It was the green knickers that did it. Hoisted high on porn-star hips, they struck a bum note among the yards of pink flesh. Whatever triple-X website Thomas Ruff cribbed the woman in nudes sh02 (2001) from, we can be pretty sure that her underwear - the colour and texture of cartoon frogs - came from Photoshop rather than Victoria's Secrets. Blown up a metre high, Ruff blurred and scumbled the original image, the high-res plasticity of porn giving way to a surface that's half painterly swooshes, half surveillance camera miasma. As a device for calling attention to the formal beauty of the source material, it only works if we ignore the possibility that shoddy production values are part of Internet porn's erotic charge. This is where the lily-pad pants come in. It's not hard to believe that a dingy, pixillated bust gets a certain type of cyberman hot under the collar, but it's impossible to imagine those green knickers rocking anyone's world.
The most recent work in this mini-retrospective, Ruff's series 'Nudes' (1999-ongoing) continues his probing of the claims made by photographic images to present the 'truth'. In nudes ez03 (1999), the stock suburban furnishings of the readers' wives shoot are transformed into a liquid Morris Louis colour field. The image starts to malfunction without the chain-store normalcy of an Axminster rug, and we realize that despite porn's utilitarian directness, even such low-rent representations depend on a certain visual rhetoric. Ruff's animated smudging of the rutting figures in nudes em08 (2000) disrupts the waxwork stillness of the jazz-mag action shot, where models stop mid-thrust to allow the cameraman to adjust his shutter speed. All porn really shows us is people posing for photos, and Ruff's point is that these staged images only attain a 'truth' in the fantasies they generate. It's an argument underlined by nudes sh02, in which a glamour model sports Kim Basinger's cut'n'pasted head. We're reminded of her role in Curtis Hanson's LA Confidential (1997), where she plays a hooker made up to resemble the actress Veronica Lake. Desire is at ease with this chain of simulation, as long as we can scrunch up our eyes and half believe it's the real thing.

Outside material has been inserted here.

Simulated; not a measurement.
{"formula": "CdAlIO6", "space_group": "P-31c", "property": "orbital make-up of the electronic states", "method": {"name": "r²SCAN, with Löwdin's projections of the states", "program": "our DFT code", "known_error": "In our tests on 61 crystals, our DFT code and VASP agreed within 0.05 eV on a centre and 1 point on a share nine times in ten, but another choice of orbitals often changes a share by 10 to 60% of itself, and typically moves a centre by 0.1 eV, or by 0.3 for an early metal's d and 0.7 for a metal's p."}, "notes": ["Our DFT code projects the states on free atoms' orbitals, made orthogonal by Löwdin's method, and our own script averages over energy, so counts and shares are approximate.", "A shell's centre is the mean energy of the middle 80% of its filled states, over all its element's atoms, and its marks are the means around their 10% and 90% points. Its count includes its share of the bonds, so a formally empty shell has one too.", "What a shell has below the lowest energy that is counted, as in the 2s bands of N, O and F, is left out, so its count can be short.", "In our tests against measurement (in arXiv:1505.05245 and arXiv:2007.11150), r²SCAN put the d states of Zn and Cd 1.6 to 3.2 eV too high.", "Energies are from the valence-band top, and states are counted down to −12 eV, or −17 for Cd 4d. A shell may have gaps between its marks, so its centre is a mean and needn't be a level. Weight in a distant band can pull a mark far out, and the centre too.", "The shares of the highest filled and the lowest empty state are means over any states that are degenerate with them. Those within 0.3 eV can differ, since a flatter band nearby can outweigh that state.", "These states are calculated without spin–orbit coupling, which would split I 5p.", "The remaining notes are on the crystal's structure and ground state.", "The gap in r²SCAN is typically 20 to 30% too narrow, by our tests."], "caution": "Some of these results are doubtful; see the notes after them.", "values": {"filled_shells": {"Cd 4d": {"electrons_per_atom": 9.9, "centre_eV": -5.51, "lower_mark_eV": -6.4, "upper_mark_eV": -3.8}, "Al 3p": {"electrons_per_atom": 0.7, "centre_eV": -3.89, "lower_mark_eV": -7.0, "upper_mark_eV": -1.9}, "I 5p": {"electrons_per_atom": 1.5, "centre_eV": -5.94, "lower_mark_eV": -6.7, "upper_mark_eV": -4.1}, "O 2p": {"electrons_per_atom": 5.1, "centre_eV": -2.3, "lower_mark_eV": -6.0, "upper_mark_eV": -0.3}}, "shares_within_0.3_eV_of_the_valence_band_top_percent": {"O 2p": 95, "Cd 4d": 3, "the rest": 2}, "shares_within_0.3_eV_of_the_conduction_band_bottom_percent": {"O 2p": 34, "the rest": 65}, "shares_of_the_highest_filled_state_percent": {"O 2p": 92, "Cd 4d": 6, "the rest": 2}, "shares_of_the_lowest_empty_state_percent": {"O 2p": 30, "the rest": 70}}, "structure": {"cell": {"a": 5.004, "c": 9.73}, "sites": [["Cd", "2b", 0, 0, 0], ["Al", "2c", "1/3", "2/3", 0.25], ["I", "2d", "2/3", "1/3", 0.25], ["O", "12i", 0.0034, 0.3732, 0.643]], "relaxed_in": "r²SCAN", "starting_structure": "a calculated one from the Alexandria database"}, "ground_state": {"method": "r²SCAN", "program": "our DFT code", "energy_above_hull_meV_per_atom": 0, "magnetic_order": "none"}, "notes_on_the_results": {"notes": ["The rest of the states lies in shells that aren't named, such as most elements' outer s, or in no orbital, as between the atoms. At the conduction-band bottom it is so large that the named shells are a poor description. Most metals' empty p shells aren't projected on, so their neighbours' counts and shares take in part of that weight."]}, "run_times": {"this_property": ["Our DFT code, r²SCAN single point with density of states (18 atoms, 108 k-points, 1,014-point k-mesh for the density of states): 23 s on 16 vCPUs (Intel Xeon)."]}}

Right now, Postmodern posturing about the nightly news seems pretty shabby, and it's hard not to bring this discomfort to Ruff's series 'Nacht' (Night, 1992-6). Following the Gulf War, Ruff bought an image intensifier and designated Dusseldorf as a 'theatre of war'. Nacht 17 III (1992) shows a cosy cul-de-sac glimpsed through green night vision goggles. Nothing much is going on - a hatchback is parked in the drive, low-level lighting seeps from the upstairs windows as the occupants prepare for bed. The scene is tinged with a certain Silence of the Lambs (1989) paranoia, but a vaguely spooky suburb doesn't really say much about a blitzed Baghdad, stripped of meaning by CNN's instant transmission. A milky house plant targeted by the image intensifier, Nacht 13 II (1993), is much more affecting. The weedy cousin of the pumped-up trees beyond the sitting room window, it's a reminder of the video-game language of the conflict, where the ability to drop a missile down a chimney pipe was treated like a Nintendo expansion pack.
Ruff has commented that 'our image models are the images in the media. My images are not depictions of reality, but show a second reality, the image of the image.' It's a truism that speaks through his 'Zeitungsfotos' series (Newspaper Photos, 1990-1). Headlines and column inches scissored away, these scaled-up photos become the whole story. A kiss from Valentino stands in for love, and protesting kids on a dusty street wrap up 40 years of Palestinian suffering. Ruff's refried media studies seminar feels dispensable, illustrations to worn-out theories. He's more successful when he turns to the stars. A computer-enhanced observatory photo, 22h 00m / -50º (1992) compresses time and space onto a flat, vinyl-black surface. The piece reminds us that light from dead stars speeds towards us at a million miles per second, an oddly comforting thought in a show preoccupied with distortions of history.
Gustave Flaubert described language as a 'cracked kettle on which we beat out tunes for bears to dance to, while all the time we seek to move the stars to pity'. Seen today, Ruff's semiotic explorations only come alive when they touch on the ineffable: desire, fear and looming night skies. Maybe it's the times, but worrying away at ideas of the hyperreal suddenly feels like old news.